I used "GardenScape All-Purpose Potting Soil" I found at my local flower shop, ingredients listed on the back were: Organic Compost, Peat Humus, Sand, Composted and Aged Softwood Bark Fines, and Perlite. I added water, skimmed off the perlite, put about an inch down in a gallon glass jar I had. Then I planted Sagittaria subulata, Hydrocotyle leucocephala, Anubias barteri, and a Cryptocorene I picked up at my local pet store, added an inch of play sand, then added conditioned water and 4-5 Malaysian Trumpet Snails. I'm in Brooklyn, and my water is quite soft, I got a KH and GH of 2, so I'm planning on following Diana Walstad's "Increasing Water Hardness Recipe" once I get materials in a couple of days. 1 day later, my readings (best I can tell with my test strips) are a pH of 7, 0 ppm Ammonia, 0 ppm Nitrite, 5 ppm Nitrate, and a water temp of 76F during the day, day 2: pH of 6.6, 0 ppm Ammonia, 5 ppm Nitrite, 40 ppm Nitrate.
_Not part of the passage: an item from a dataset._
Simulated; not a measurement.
{"formula": "TlPbInCl6", "space_group": "P312", "property": "orbital make-up of the electronic states", "method": {"name": "r²SCAN+rVV10, with Löwdin's projections of the states", "program": "our DFT code", "known_error": "In our tests on 61 crystals, our DFT code and VASP agreed within 0.05 eV on a centre and 1 point on a share nine times in ten, but another choice of orbitals often changes a share by 10 to 60% of itself, and typically moves a centre by 0.1 eV, or by 0.3 for an early metal's d and 0.7 for a metal's p."}, "notes": ["Our DFT code projects the states on free atoms' orbitals, made orthogonal by Löwdin's method, and our own script averages over energy, so counts and shares are approximate.", "A shell's centre is the mean energy of the middle 80% of its filled states, over all its element's atoms, and its marks are the means around their 10% and 90% points. Its count includes its share of the bonds, so a formally empty shell has one too.", "Energies are from the valence-band top, and states are counted down to −17 eV. A shell may have gaps between its marks, so its centre is a mean and needn't be a level. Weight in a distant band can pull a mark far out, and the centre too.", "The shares of the highest filled and the lowest empty state are means over any states that are degenerate with them. Those within 0.3 eV can differ, since a flatter band nearby can outweigh that state.", "The rest of the states lies in shells that aren't named, such as most elements' outer s, or in no orbital, as between the atoms.", "These states are calculated without spin–orbit coupling, which would split In 5p, Pb 6p and Tl 6p.", "The remaining notes are on the crystal's structure and ground state.", "Without spin–orbit coupling, the gap in r²SCAN+rVV10 of a halide of Tl or Pb is typically about 10% too narrow.", "With spin–orbit coupling a gap in r²SCAN+rVV10 is usually too narrow, so it needn't be nearer the real one than the gap without."], "structure": {"cell": {"a": 7.129, "c": 6.45}, "sites": [["Tl", "1a", 0, 0, 0], ["Pb", "1d", "1/3", "2/3", 0.5], ["In", "1f", "2/3", "1/3", 0.5], ["Cl", "6l", 0.387, 0.0376, 0.7303]], "relaxed_in": "r²SCAN+rVV10", "starting_structure": "a calculated one from the Alexandria database"}, "values": {"filled_shells": {"Tl 6s": {"electrons_per_atom": 2.0, "centre_eV": -2.76, "lower_mark_eV": -4.5, "upper_mark_eV": -0.3}, "Tl 6p": {"electrons_per_atom": 0.7, "centre_eV": null, "lower_mark_eV": null, "upper_mark_eV": -1.5}, "Pb 6s": {"electrons_per_atom": 2.0, "centre_eV": -5.84, "lower_mark_eV": -7.2, "upper_mark_eV": -0.3}, "Pb 6p": {"electrons_per_atom": 1.2, "centre_eV": null, "lower_mark_eV": null, "upper_mark_eV": -1.8}, "In 5s": {"electrons_per_atom": 0.8, "centre_eV": -6.54, "lower_mark_eV": -14.7, "upper_mark_eV": -4.7}, "In 5p": {"electrons_per_atom": 1.4, "centre_eV": null, "lower_mark_eV": null, "upper_mark_eV": -2.7}, "Cl 3p": {"electrons_per_atom": 5.4, "centre_eV": -1.89, "lower_mark_eV": -3.8, "upper_mark_eV": -0.8}}, "shares_within_0.3_eV_of_the_valence_band_top_percent": {"Cl 3p": 71, "Tl 6s": 14, "Pb 6s": 13, "the rest": 1}, "shares_within_0.3_eV_of_the_conduction_band_bottom_percent": {"In 5s": 44, "Cl 3p": 28, "Tl 6p": 16, "Pb 6p": 1, "the rest": 11}, "shares_of_the_highest_filled_state_percent": {"Cl 3p": 69, "Tl 6s": 15, "Pb 6s": 14, "In 5s": 1, "the rest": 1}, "shares_of_the_lowest_empty_state_percent": {"In 5s": 42, "Cl 3p": 25, "Tl 6p": 21, "the rest": 12}}, "ground_state": {"method": "r²SCAN+rVV10", "program": "our DFT code", "energy_above_hull_meV_per_atom": 51, "magnetic_order": "none"}, "notes_on_the_results": {"notes": ["Part of Tl 6p lies far down, among the s bands, which pull its lower mark down to −14.5 eV, and can pull its centre too, which comes out at −4.60 eV, so neither is given as a value.", "Part of Pb 6p lies far down, among the s bands, which pull its lower mark down to −14.4 eV, and can pull its centre too, which comes out at −4.08 eV, so neither is given as a value.", "Part of In 5p lies far down, among the s bands, which pull its lower mark down to −14.3 eV, and can pull its centre too, which comes out at −7.56 eV, so neither is given as a value."]}, "run_times": {"this_property": ["Our DFT code, r²SCAN+rVV10 single point with density of states (9 atoms, 4×4×4 k-mesh, 9×9×9 k-mesh for the density of states): 40 s on 16 vCPUs (Intel Xeon)."]}}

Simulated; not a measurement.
{"formula": "Tl3Cu3V2S8", "space_group": "C2", "property": "refractive index and optical absorption", "method": {"name": "r²SCAN by independent particles, moved to HSE06's gap, without excitons, local fields, phonons or spin–orbit coupling", "program": "dft", "known_error": "In our tests on 54 crystals with direct gaps over 1.2 eV, it missed the refractive index measured below the gap by 3% on average, while Abbe numbers were about a quarter too high, and absorption near the edge was often only half the measured."}, "notes": ["If p, d or f levels of Tl form a band edge, spin–orbit coupling mixes them, which can brighten a weak or forbidden transition, though not one that parity forbids.", "The onsets share the error of HSE06's gap. In our tests on nine compounds of Cu with an early transition metal, HSE06 was usually too wide, by 0.3 eV on average, and in two such oxides of Ag it was within 0.25.", "Coordinates of k are in the reciprocal axes of the conventional cell.", "The remaining notes are on the crystal's structure and ground state.", "r²SCAN puts Cu's and Ag's filled d levels too high, so such a compound's gap is typically 0.6 to 1.1 eV too narrow, and can close."], "values": {"refractive_index_at_long_wavelengths": 2.67, "electronic_permittivity": 7.13, "refractive_index_at_589_nm": 3.11, "refractive_index_at_589_nm_by_polarisation": {"perpendicular to the ab plane": 3.01, "along a": 3.08, "along b": 3.23}, "birefringence_at_long_wavelengths": 0.156, "birefringence_at_589_nm": 0.229, "abbe_number": null, "onset_of_direct_absorption_at_1_per_μm_eV": 2.19, "onset_above_band_gap_eV": 0.19, "onset_of_direct_absorption_at_10_per_μm_eV": 2.47, "direct_absorption_at_589_nm_per_μm": 0, "efficiency_of_an_ideal_solar_cell_0.5_μm_thick_by_direct_absorption_percent": 16.3}, "structure": {"cell": {"a": 19.257, "b": 5.365, "c": 7.322, "beta": 96.93}, "sites": [["Tl", "2a", 0, 0, 0], ["Tl", "4c", 0.1849, 0.5229, 0.2123], ["Cu", "2b", 0, 0.7641, 0.5], ["Cu", "4c", 0.1265, 0.2615, 0.6808], ["V", "4c", 0.1289, 0.7613, 0.6874], ["S", "4c", 0.0409, 0.5321, 0.7526], ["S", "4c", 0.0961, 0.9881, 0.4436], ["S", "4c", 0.1629, 0.0015, 0.9195], ["S", "4c", 0.2145, 0.5273, 0.6327]], "relaxed_in": "r²SCAN", "starting_structure": "a guess, made by putting other elements into another crystal's structure, and relaxing or resizing it with learned potentials"}, "ground_state": {"method": "r²SCAN", "program": "dft", "energy_above_hull_meV_per_atom": 0, "magnetic_order": "none"}, "notes_on_the_results": {"notes": ["Every transition is moved up by 0.78 eV, which makes the least direct gap 2.18 eV, as in HSE06. The band gap in HSE06 is 2.00 eV, and without phonons nothing is absorbed between the two.", "The transition across r²SCAN's least direct gap, at the zone-boundary point k = (0.5, 0.5, 0), is weak: its Kane energy 2|p|²/m is 0.15 eV, as a mean over polarisations. That is summed over the 2 transitions within about 0.03 eV of the lowest. The first transition at that point whose mean Kane energy is 1 eV or more lies 2.35 eV higher.", "The polarisations' onsets lie close together: their spread, from where one reaches 1 per μm to where all do, is 0.07 eV.", "Up to 9 eV, the mean ε₂, smoothed by 0.1 eV, has peaks of 7.3 at 3.7 eV, 7.7 at 4.6 eV and 8.4 at 6.0 eV.", "The mean index rises by 0.5214 from 656 to 486 nm, for an Abbe number of 4.1, which doesn't count, since the crystal absorbs at or near those wavelengths.", "Sunlight (AM1.5G) offers 14.6 mA/cm² above the band gap of 2.00 eV, of which a film 500 nm thick on a mirror, with no reflection at its front, absorbs 10.5 by direct transitions. With only the radiative loss of a perfect absorber with that gap, a film's efficiency would be 16.3%.", "Spin–orbit coupling, which is left out, narrows the band gap by 0.07 eV, but hardly changes the least direct one."]}, "run_times": {"this_property": ["HSE06 single point with band energies (16 atoms, 48 k-points, bands at 4 k-points): 62 s on 32 vCPUs (Intel Xeon).", "r²SCAN single point with independent-particle optics (16 atoms, 48 k-points, 165 bands, k·p interpolation between the k-points): 84 s on 4 vCPUs (Intel Xeon).", "r²SCAN single point with independent-particle optics (16 atoms, 48 k-points, 1 k-point for the optics, 34 empty bands): 49 s on 4 vCPUs (Intel Xeon).", "Together these used 42 vCPU-minutes."]}}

Wondering if the nitrites that showed up on day 2 are from incomplete nitrification, or coming from manure that's part of the organic compost. Should I wait it out to see if it comes down or change out the water?

Been mineralizing a couple bags of the potting soil to prep for the 20 gallon, excited for what's to come! Apologies if I should be starting a new thread, seemed like it would be helpful to add my experience to this existing one.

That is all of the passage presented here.